Thursday, August 16, 2012

Guitar Magick



A friend, let us call him The Animated Man, shared this link to Captain Beefheart's 10 Commandments of Guitar Playing. It's intriguing in itself, even if, as one sourpuss in the comments there remarks, the Captain was not much of a guitar player himself. It's also a prompt to clear up a misapprehension about the indisputably excellent guitarist, Robert Johnson.

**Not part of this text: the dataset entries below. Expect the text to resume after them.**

Estimates for ideal, clean interfaces

Pbcn Rh2O3(010) on R-3c NdAlO3(11-20) by ML-estimated r2SCAN+rVV10 -> work of separation 2.45 J/m²
cubic NiSi2(110)/cubic Mo(110) junction by ML-estimated r2SCAN+rVV10 -> work of separation 4.38 J/m²
cubic Nb3Pt(111)/hexagonal CaAgAs(10-10) junction by ML-estimated r2SCAN+rVV10 (remark: this method failed a lab check: work of separation) -> work of separation 2.98 J/m²
cubic ScPt(110)/trigonal Nd2O2Se(01-11) junction by ML-estimated r2SCAN+rVV10 (remark: this method failed a lab check: work of separation) -> work of separation 1.23 J/m²
orthorhombic FeAl3Si2(100)/hexagonal VB2(10-12) junction by ML-estimated r2SCAN+rVV10 -> work of separation 3.34 J/m²
Fd-3m LiZn(111) on Pnma Ni2Ge(101) by ML-estimated r2SCAN+rVV10 -> work of separation 2.01 J/m²
P63/mmc Ti3Al(20-21) on Pm-3m SrMg(111) by ML-estimated r2SCAN+rVV10 -> work of separation 2.06 J/m²
cubic ErMg(110)/cubic NbRh3(111) junction by ML-estimated r2SCAN+rVV10 -> work of separation 3.74 J/m²
orthorhombic Cr3C2(100)/cubic CsPbCl3(100) junction by ML-estimated r2SCAN+rVV10 (remark: this method failed a lab check: work of separation) -> work of separation 1.76 J/m²
Fd-3m TiW(100) [bcc (100)] on Pm-3m ThRh3(100) by ML-estimated r2SCAN+rVV10 -> work of separation 5.98 J/m²
I4/mcm Zr2Ni(101) on Fm-3m PbSe(110) by ML-estimated r2SCAN+rVV10 (remark: this method failed a lab check: work of separation) -> work of separation 2.55 J/m²
hexagonal YGa2(10-11)/orthorhombic TiB(101) junction by ML-estimated r2SCAN+rVV10 -> work of separation 3.05 J/m²
V(110) coating on LaInO3(001) by ML-estimated r2SCAN+rVV10 (remark: this method failed a lab check: a work of adhesion's change between two substrates) -> work of separation 3.95 J/m²
trigonal Ta2N(10-10)/rhombohedral GaF3(01-12) junction by ML-estimated r2SCAN+rVV10 (remark: this method failed a lab check: work of separation) -> work of separation 2.16 J/m²
hexagonal Dy(0001)/rhombohedral MoS2(0001) junction by ML-estimated r2SCAN+rVV10 (remark: this method failed a lab check: work of separation) -> work of separation 1.77 J/m²
Pm-3m AuZn(100) on Pm-3m SrHg(110) by ML-estimated r2SCAN+rVV10 -> work of separation 2.04 J/m²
Surrogate-model predictions

{"formula": "wurtzite GaN", "case": "Mn_Ga-Na_i pair", "xc": "ML-HSE06", "binding energy of the pair in charge state +2 [eV]": -0.22}
{"formula": "c-In2O3", "case": "complex of Ti occupying one In site and substitutional N on the O site at nearest-neighbour separation", "xc": "ML-HSE06", "remark": "shallow levels aren't counted", "charge transition level (+5/+4) below the conduction band minimum [eV]": 1.99}
{"formula": "Si2N2O", "sg": "Cmc21", "case": "Pd interstitial in charge state +2, orthorhombic", "xc": "estimated r2SCAN", "migration enthalpy [eV]": 0.54}
{"formula": "ZnS", "sg": "F-43m", "case": "vanadium migration by the interstitial mechanism, zinc-blende, charge +2", "xc": "ML-estimated DFT (r2SCAN)", "migration barrier [eV]": 1.25}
Estimated by a model fitted to DFT

According to ML-r2SCAN+rVV10, Ba3P14(010) grown on MgSe2(100) has a work of separation of 0.38 J/m².

At the ML-r2SCAN+rVV10 level, Cu(110) grown on Rb2SnCl6(111) (remark: this method failed a lab check: work of separation) shows a work of separation of 1.03 J/m².

At the ML-r2SCAN+rVV10 level, an Ag(111)/fluorite-structured PbF2(111) stack (remark: this method failed a lab check: a work of adhesion's change between two substrates) shows a work of separation of 0.57 J/m².

According to ML-r2SCAN+rVV10, Ru2Si(001) grown on Ga2Se3(010) (remark: this method failed a lab check: work of separation) has a work of separation of 2.27 J/m².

To the reader: each result here is what a machine-learned model estimates the named functional would give, not a calculation or measurement. Some random noise has been added.

For Cu(111) bonded to corundum-type Al2O3(11-20) with H at 7.5 atoms per nm² in between (remark: this method failed a lab check: a work of adhesion's change between two substrates), the estimated r2SCAN+rVV10 relaxed work of separation is about 1.2 J/m2.
The estimated r2SCAN result for the energy of segregation (dopant at the optimal interface site minus dopant in the semiconductor) of one Sn atom in place of a host Si atom at the boundary between SiGe3(001) and a film of amorphous Hf0.7Ga0.3O1.85 (remark: an idealized interface; a learned potential made the glass) is -0.3 eV.
What does estimated HSE06 give for the pair dissociation energy (energy needed to split the neutral pair into isolated neutral defects) of H occupying one Si site paired with a single Li interstitial at nearest-neighbour distance in SiGe, ordered as zinc blende (the real alloy is random)? about 1.5 eV.
Estimated r2SCAN+rVV10 | the CoAl(110)/WSi-ended W5Si3-type W5Si3(110) stack with 0.42 ML of Cr between the layers (remark: this method has passed no lab check, and failed one on pairs that react) | separation energy per unit area (after relaxation, impurity kept on the side that minimizes the energy) | about 3.8 J/m²
Estimated HSE06 predicts the neutral complex binding energy for an extra Mn atom between lattice sites with a vacancy left by a missing La atom as its nearest neighbour in La2O3 (P-3m1) to be 6.65 eV.
According to estimated HSE06, the pairwise binding energy for one B atom in an interstitial position and one Cr atom in an interstitial position side by side in anatase TiO2 (remark: all defects neutral) equals -0.1 eV.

I don't buy Captain Beefheart's anti-thinking commandment in it's entirety. I find music theory quite helpful myself. It's sort of like walking backwards: at least you know where you've been. But the joy of guitar is playing is when the fingers find the frets themselves and all the mind has to do is listen, or that's the joy for me, I like that state of being in general, maybe not everybody does.
When the mind is in the audience rather than on the podium with a conductor's baton all sorts of interesting questions about consciousness come in to play. I find Captain Beefheart's magickal approach refreshing.
Your guitar is not really a guitar Your guitar is a divining rod. Use it to find spirits in the other world and bring them over. A guitar is also a fishing rod. If you're good, you'll land a big one.
Not that I'm buying all of this in its entirety either.
 Old Delta blues players referred to guitar amplifiers as the "devil box." And they were right. You have to be an equal opportunity employer in terms of who you're bringing over from the other side. Electricity attracts devils and demons. Other instruments attract other spirits. An acoustic guitar attracts Casper. A mandolin attracts Wendy. But an electric guitar attracts Beelzebub.
 This seems to me to draw on the old Robert Johnson mythology, which is misunderstood. In the unlikely event that you have never heard the story: it is said the Robert Johnson sold his soul to the devil at a crossroads at midnight in exchange for his talent.
Robert Johnson was a mysterious fellow. Just for a start he seems to have ended up with two graves. We can factor the devil out of the equation, however. Someone from Louisiana, who knows  her folklore and her culture well once explained to me the origins of the myth. What Robert Johnson was supposed to have picked up, if he ever did, was a crossroads spirit. In the culture there is nothing necessarily satanic about these entities, they are just helper spirits, and the crossroads at midnight happens to be the craigslist of the spirit world. I am sure that Evangelical Christians do not endorse the practice (I'm not endorsing it myself) but a helper spirit is a long way from cutting a deal with Old Nick in person.